--- INSTRUCTIONS TO FOLLOW ---
List the four steps that make up the method of claim 9 in the patent claims on tuning a plasma, giving each step in full.
[Opening EXTRACT section]
2. The method of claim 1, wherein the first radio frequency power
is applied by a first power source and the second radio frequency
power is applied by a second power source.
3. The method of claim 1, wherein the central electrode is disposed
below the annular electrode.
4. The method of claim 3, wherein the annular electrode partially
overlaps the central electrode.
5. The method of claim 1, wherein applying the second radio
frequency power to the annular electrode occurs at the same time as
applying the first radio frequency power to the central
electrode.
6. The method of claim 1, further comprising turning off the first
radio frequency power, wherein the first radio frequency power is
turned off before applying the second radio frequency power to the
central electrode.
7. The method of claim 1, further comprising turning off the second
radio frequency power, wherein the first radio frequency power is
on.
8. The method of claim 1, further comprising turning off the first
radio frequency power, wherein the first radio frequency power is
turned off after applying the second radio frequency power to the
central electrode.
9. A method for tuning a plasma in a chamber, comprising: applying
a first radio frequency power to a central electrode embedded in a
substrate support; applying a second radio frequency power to an
annular electrode embedded in the substrate support at a location
different than the central electrode, wherein the annular electrode
circumferentially surrounds the central electrode; monitoring
parameters of the first and second radio frequency power; and
adjusting both of the first and second radio frequency powers based
on the monitored parameters.
10. The method of claim 9, wherein the first radio frequency power
is applied by a first power source and the second radio frequency
power is applied by a second power source.
11. The method of claim 9, wherein the central electrode is
disposed below the annular electrode.
12. The method of claim 11, wherein the annular electrode partially
overlaps the central electrode.
13. The method of claim 9, wherein applying the second radio
frequency power to the annular electrode occurs at the same time as
applying the first radio frequency power to the central
electrode.
[Closing EXTRACT section]
[Opening DATA FOR ANALYSIS section]
Estimates from a network trained on simulations for materials that may not exist (not calculations).

Calculations on the Zn₀.₆₈₇₅Mg₀.₃₁₂₅S₀.₁₈₇₅Se₀.₈₁₂₅/HgₓMg₁₋ₓS (x = 0.4375) heterojunction grown on InP(001) with ML-HSE06 + spin-orbit coupling (remark: this method failed a lab check) yield an electron barrier from the first layer into the second of -0.74 eV.
With ML-HSE06 + spin-orbit coupling, we obtain for In0.4375Ga0.5625As/In0.75Al0.25As on AlAs0.4375Sb0.5625(001) (remark: this method failed a lab check) an electron barrier from the first layer into the second of 0.19 eV.
With ML-HSE06 + spin-orbit coupling, we obtain for the Si₁₋ₓGeₓ (x = 0.0625)/Si₁₋ₓGeₓ (x = 0.09375) heterojunction grown on Si₀.₇₅Ge₀.₂₅(110) (remark: this method failed a lab check) an electron barrier from the first layer into the second of 0.02 eV.
With ML-HSE06 + spin-orbit coupling, we obtain for the InₓAl₁₋ₓN (x = 0.1875)/MgₓZn₁₋ₓO (x = 0.1875) heterojunction grown on Mg₀.₃₁₂₅Zn₀.₆₈₇₅O(0001) (remark: this method failed a lab check) an electron barrier from the first layer into the second of -0.47 eV.
With ML-HSE06 + spin-orbit coupling, we obtain for the InₓGa₁₋ₓAs (x = 0.8125)/CdₓMg₁₋ₓS (x = 0.75) heterojunction grown on InP(001) (remark: this method failed a lab check) an electron barrier from the first layer into the second of 0.47 eV.
With ML-HSE06 + spin-orbit coupling, we obtain for the In₀.₉₃₇₅Ga₀.₀₆₂₅P₀.₄₃₇₅Sb₀.₅₆₂₅/Zn₀.₅Cd₀.₅Se₀.₅₆₂₅Te₀.₄₃₇₅ heterojunction grown on In₀.₈₇₅Ga₀.₁₂₅Sb(001) (remark: this method failed a lab check) an electron barrier from the first layer into the second of 0.36 eV.
With ML-HSE06 + spin-orbit coupling, we obtain for the GaAs/In₀.₈₇₅Ga₀.₁₂₅As₀.₅P₀.₅ heterojunction grown on InP(001) (remark: this method failed a lab check) an electron barrier from the first layer into the second of -0.14 eV.
With ML-HSE06 + spin-orbit coupling, we obtain for the AlₓGa₁₋ₓSb (x = 0.9375)/InₓGa₁₋ₓAs (x = 0.875) heterojunction grown on InAs(001) (remark: this method failed a lab check) an electron barrier from the first layer into the second of -1.36 eV.
With ML-HSE06 + spin-orbit coupling, we obtain for the In₀.₃₁₂₅Ga₀.₆₈₇₅As₀.₉₃₇₅Sb₀.₀₆₂₅/InP heterojunction grown on InP(001) (remark: this method failed a lab check) an electron barrier from the first layer into the second of 0.29 eV.
With ML-HSE06 + spin-orbit coupling, we obtain for the InₓGa₁₋ₓAs (x = 0.875)/In₀.₃₁₂₅Al₀.₂₅Ga₀.₄₃₇₅As₀.₇₅Sb₀.₂₅ heterojunction grown on GaAs(001) (remark: this method failed a lab check) an electron barrier from the first layer into the second of 0.66 eV.
Calculations on In0.6875Al0.3125As0.1875P0.8125/InP on MgS0.625Se0.375(110) with ML-HSE06 + spin-orbit coupling (remark: this method failed a lab check) yield an electron barrier from the first layer into the second of -0.31 eV.
With ML-HSE06 + spin-orbit coupling, we obtain for the GaAs₁₋ₓPₓ (x = 0.0625)/GaAs₁₋ₓPₓ (x = 0.1875) heterojunction grown on In₀.₅₄Al₀.₄₆As(110) (remark: this method failed a lab check) an electron barrier from the first layer into the second of 0.05 eV.
Calculations on the InP/InₓGa₁₋ₓAs (x = 0.5625) heterojunction grown on GaSb(001) with ML-HSE06 + spin-orbit coupling (remark: this method failed a lab check) yield an electron barrier from the first layer into the second of -0.39 eV.
With ML-HSE06 + spin-orbit coupling, we obtain for the GaAs/In₀.₂₅Al₀.₇₅As₀.₃₇₅P₀.₆₂₅ heterojunction grown on In₀.₃₇₅Al₀.₆₂₅As(001) (remark: this method failed a lab check) an electron barrier from the first layer into the second of 0.25 eV.
With ML-HSE06 + spin-orbit coupling, we obtain for the AlAs₁₋ₓSbₓ (x = 0.5)/In₀.₁₂₅Al₀.₇₅Ga₀.₁₂₅As₀.₁₈₇₅Sb₀.₈₁₂₅ heterojunction grown on InAs₀.₉₃₇₅Sb₀.₀₆₂₅(001) (remark: this method failed a lab check) an electron barrier from the first layer into the second of 0.33 eV.
With ML-HSE06 + spin-orbit coupling, we obtain for the InSb/In₀.₃₁₂₅Al₀.₆₈₇₅As₀.₃₁₂₅Sb₀.₆₈₇₅ heterojunction grown on In₀.₁₂₅Al₀.₈₇₅Sb(001) (remark: this method failed a lab check) an electron barrier from the first layer into the second of 0.44 eV.
With ML-HSE06 + spin-orbit coupling, we obtain for the Ge/InₓGa₁₋ₓP (x = 0.4375) heterojunction grown on GaAs(001) (remark: this method failed a lab check) an electron barrier from the first layer into the second of 0.23 eV.
With ML-HSE06 + spin-orbit coupling, we obtain for the InₓAl₁₋ₓP (x = 0.1875)/InₓAl₁₋ₓAs (x = 0.1875) heterojunction grown on GaP(001) (remark: this method failed a lab check) an electron barrier from the first layer into the second of 0.02 eV.
Calculations on the In₀.₂₅Ga₀.₇₅As₀.₉₃₇₅P₀.₀₆₂₅/AlAs heterojunction grown on Ge(110) with ML-HSE06 + spin-orbit coupling (remark: this method failed a lab check) yield an electron barrier from the first layer into the second of 0.24 eV.
With ML-HSE06 + spin-orbit coupling, we obtain for the ZnₓMg₁₋ₓS (x = 0.875)/HgₓCd₁₋ₓS (x = 0.3125) heterojunction grown on Al₀.₈₁₂₅Ga₀.₁₈₇₅P(001) (remark: this method failed a lab check) an electron barrier from the first layer into the second of -1.42 eV.
With ML-HSE06 + spin-orbit coupling, we obtain for the InₓAl₁₋ₓAs (x = 0.4375)/CdS heterojunction grown on InP(001) (remark: this method failed a lab check) an electron barrier from the first layer into the second of -0.61 eV.
With ML-HSE06 + spin-orbit coupling, we obtain for the CdₓMg₁₋ₓS (x = 0.0625)/HgₓZn₁₋ₓS (x = 0.3125) heterojunction grown on GaAs(110) (remark: this method failed a lab check) an electron barrier from the first layer into the second of -1.24 eV.
With ML-HSE06 + spin-orbit coupling, we obtain for the AlP₁₋ₓSbₓ (x = 0.125)/Si heterojunction grown on In₀.₅Al₀.₅As(001) (remark: this method failed a lab check) an electron barrier from the first layer into the second of -0.41 eV.
Calculations on CdSe/Zn0.125Cd0.8125Mg0.0625Se on CdS0.125Se0.875(001) with ML-HSE06 + spin-orbit coupling (remark: this method failed a lab check) yield an electron barrier from the first layer into the second of 0.13 eV.
With ML-HSE06 + spin-orbit coupling, we obtain for the AlₓGa₁₋ₓSb (x = 0.625)/In₀.₄₃₇₅Al₀.₅₆₂₅P₀.₆₂₅Sb₀.₃₇₅ heterojunction grown on InAs(001) (remark: this method failed a lab check) an electron barrier from the first layer into the second of -0.38 eV.
Calculations on the AlP/In₀.₂₅Al₀.₂₅Ga₀.₅As₀.₅₆₂₅Sb₀.₄₃₇₅ heterojunction grown on InP(001) with ML-HSE06 + spin-orbit coupling (remark: this method failed a lab check) yield an electron barrier from the first layer into the second of 0.37 eV.
Calculations on the In₀.₃₁₂₅Ga₀.₆₈₇₅As₀.₂₅Sb₀.₇₅/AlAs₁₋ₓSbₓ (x = 0.6875) heterojunction grown on InP(110) with ML-HSE06 + spin-orbit coupling (remark: this method failed a lab check) yield an electron barrier from the first layer into the second of 0.22 eV.
With ML-HSE06 + spin-orbit coupling, we obtain for In0.375Ga0.625As/GaAs0.6875Sb0.3125 on InP(110) (remark: this method failed a lab check) an electron barrier from the first layer into the second of 0.26 eV.
Calculations on the HgₓMg₁₋ₓTe (x = 0.0625)/Cd₀.₈₇₅Mg₀.₁₂₅Se₀.₁₈₇₅Te₀.₈₁₂₅ heterojunction grown on CdTe(110) with ML-HSE06 + spin-orbit coupling (remark: this method failed a lab check) yield an electron barrier from the first layer into the second of -0.92 eV.
Calculations on the In₀.₅₆₂₅Al₀.₄₃₇₅As₀.₀₆₂₅P₀.₉₃₇₅/InₓGa₁₋ₓAs (x = 0.875) heterojunction grown on InP₀.₆₂₅Sb₀.₃₇₅(001) with ML-HSE06 + spin-orbit coupling (remark: this method failed a lab check) yield an electron barrier from the first layer into the second of -0.83 eV.
Calculations on the InₓAl₁₋ₓAs (x = 0.4375)/AlₓGa₁₋ₓAs (x = 0.125) heterojunction grown on InAs(001) with ML-HSE06 + spin-orbit coupling (remark: this method failed a lab check) yield an electron barrier from the first layer into the second of -0.36 eV.
With ML-HSE06 + spin-orbit coupling, we obtain for the InP/GaAs₁₋ₓSbₓ (x = 0.4375) heterojunction grown on InP(001) (remark: this method failed a lab check) an electron barrier from the first layer into the second of 0.10 eV.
[Closing DATA FOR ANALYSIS section]
--- ANSWER SPACE ---
- applying a first radio frequency power to a central electrode embedded in a substrate support
- applying a second radio frequency power to an annular electrode embedded in the substrate support at a location different than the central electrode, wherein the annular electrode circumferentially surrounds the central electrode
- monitoring parameters of the first and second radio frequency power
- adjusting both of the first and second radio frequency powers based on the monitored parameters